Bingo. Again, we run up against the nonsense of time paradoxes. Depending on which church of physics you belong to, time travel may not even be possible. (Not that we simply don't know how to do it, but actually impossible.) Since no one has time traveled, or at least documented their account of such, sci-fi stories must fall back on logic. Invoking paradoxes chucks out logic, meaning the writer can do anything he wants, and the reader must simply accept it.
Some writers try to BS their way around the problem with quantum explanations—the root of "magic" in real physics. (Theoreticians can declare anything they want because they have math that "proves" it.) For example, Orson Scott Card's PASTWATCH depicted time as quantized, like the frames of a film. Thus, when the traveler was displaced backward in time to alter history, his own existence became an effect without a cause. History, right up to the moment he was displaced, was altered, along with his stepping into the time machine. But the "frames" of his existence after displacement continued to exist without a cause. Ergo, magic.
This approach is fatally flawed. It completely nullifies causality because the traveler can exist without a cause. Yet the whole point of altering history is to create a desired chain of causality. The writer can't have it both ways. If he nixes causality, one could rightly expect all of existence to be random flashes of entirely discontinuous things every "instant" of time.

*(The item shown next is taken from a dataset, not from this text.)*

Computed values

MgCdS2 (space group Pna21), (010) surface, 12.2 Å film by HSE06 → calculated smallest direct gap 3.537 eV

Another problem with the a-causal time travel is that time becomes both directional and non-directional. By time traveling, the writer is showing that effects can precede causes. Yet for some reason—just because the writer wants it that way—the chain of causality runs only forward into the future, but not backward to eliminate the time traveler.
"City" never gets into such explanations, it merely invokes several paradoxes. Ellison could have kept logic on an even keel by invoking alternate universes. In which case, McCoy would have disappeared into an alternate time, with Kirk and Spock having to chase him down. But the
Enterprise would still exist and the landing party would not be abandoned in time. Also, Kirk might have stayed in the alternate history with Keeler. The others would then have to appeal to his sense of duty to return, to not abandon his command. (That's not as emotionally compelling as the "saving millions of lives from Hitler" argument used in the episode.)

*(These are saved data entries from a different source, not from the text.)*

DFT results

trigonal LuAgTe$_{2}$ [P$\bar{3}$m1] by DFT (LDA) (remark: doubtful: it includes the strain energy of another functional's geometry) => formation energy -0.8 eV atom⁻¹
monoclinic NaLiTi$_{2}$S$_{4}$ [P2/m], 1:1 superlattice by BLYP => electronic density of states near the Fermi level (within about 0.4 eV) 0.559 states/eV per atom
LaYPt4Ga4 [P4/nmm], 2 + 2 superlattice by DFT-PBEsol => electronic density of states near the Fermi level (within about 0.4 eV) 0.557 states/eV per atom
monoclinic BaSrCaMg [Pm], 2:2 superlattice by MACE-MPA-0 (machine-learned potential) => formation energy 0.0 eV atom⁻¹
rhombohedral Mo$_{2}$Ni$_{3}$Pt$_{3}$ [R$\bar{3}$m], 1:1 superlattice by SevenNet-l3i5 (machine-learned potential) => volume per atom 14 Å3/atom
cubic LiCoIrSi [F$\bar{4}$3m], 1:1 superlattice by DFT-r2SCAN => formation energy -0.5 eV atom⁻¹
rhombohedral MgSc$_{2}$O [R$\bar{3}$m] by SevenNet-l3i5 (machine-learned potential) => bulk modulus K 115 GPa
tetragonal HfPd [P4/nmm] by DFT-PBEsol => formation energy -0.6 eV atom⁻¹; vs experiment: HfPd (Cmcm): formation enthalpy = -134.8 kJ/mol (high-temperature mixing calorimetry at 1400 K)
orthorhombic Mn$_{2}$CoNiSi$_{2}$ [Pmc2$_{1}$], 1:1 superlattice by PBEsol+DMFT => computed E$_{gap}$ 0.0 eV
Ba2PtAu [R3m] by r2SCAN+SOC => volume per atom 40 Å3/atom
monoclinic MgPb$_{2}$SnSe$_{4}$ [C2/m] by DFT-r2SCAN => orientationally averaged effective hole mass (harmonic average) 0.208 m0
orthorhombic Ni$_{2}$MnFe [Pmma], 2:2 superlattice by DFT-PBEsol (remark: not the ground state) => speed of sound (longitudinal, polycrystalline) 6.463 km/s, transverse sound velocity v$_{t}$ of the polycrystalline aggregate 3.610 km/s, elastic Debye temperature θ$_{D}$ 544.6 K
orthorhombic TaNbRu$_{2}$Co$_{2}$Pt$_{2}$ [Pmmm], 2:2 superlattice by DFT-r2SCAN => formation energy -0.4 eV atom⁻¹
monoclinic MoWPt$_{4}$Pd$_{4}$ [P2$_{1}$/m], 2:2 superlattice by WC => computed E$_{gap}$ 0.0 eV
orthorhombic SrFeO$_{2}$ [Cmcm] by DFT-HSE06 => net magnetic moment μ 1.0 μB/atom
monoclinic Cu$_{4}$TiGeSe$_{6}$ [Cm] by DFT-r2SCAN => volume per atom 22 Å3/atom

Logic destroys the schmaltzy, star-crossed lovers appeal of "City." I enjoy the episode for its atmosphere, but it is a "check your brain at the door and just emote" tale. That is why I do not rate the episode among TREK's best. Ellison could have crafted a tale where the characters were truly and logically trapped by time and fate, but settled for "good enough," the hallmark of most television writing.
"Tomorrow Is Yesterday" actually puts the "replacing themselves" idea on screen, with the beaming of the pilot and the air sergeant directly into themselves. Explain that one, and why it is that both suddenly forget everything.
While I'm on a roll, let me comment on SEVEN DAYS, a time travel series where a special agent can be sent back in time just seven days to alter catastrophic events in the world. I haven't seen every episode, but if I remember correctly, the time travel missions were chosen carefully, as the amount of exotic fuel was limited. However, if the writers had really thought about it, the fuel would never run out. Each time the agent time traveled, he erased the need for his trip in the first place—weekly paradoxes. This means that he would never have traveled, and thus the fuel would never run out. Perpetual motion.
Again, take any time travel story that invokes paradoxes with a grain of salt. Compare "City" to "Assignment Earth," which is a reflexive causality, but not a paradox.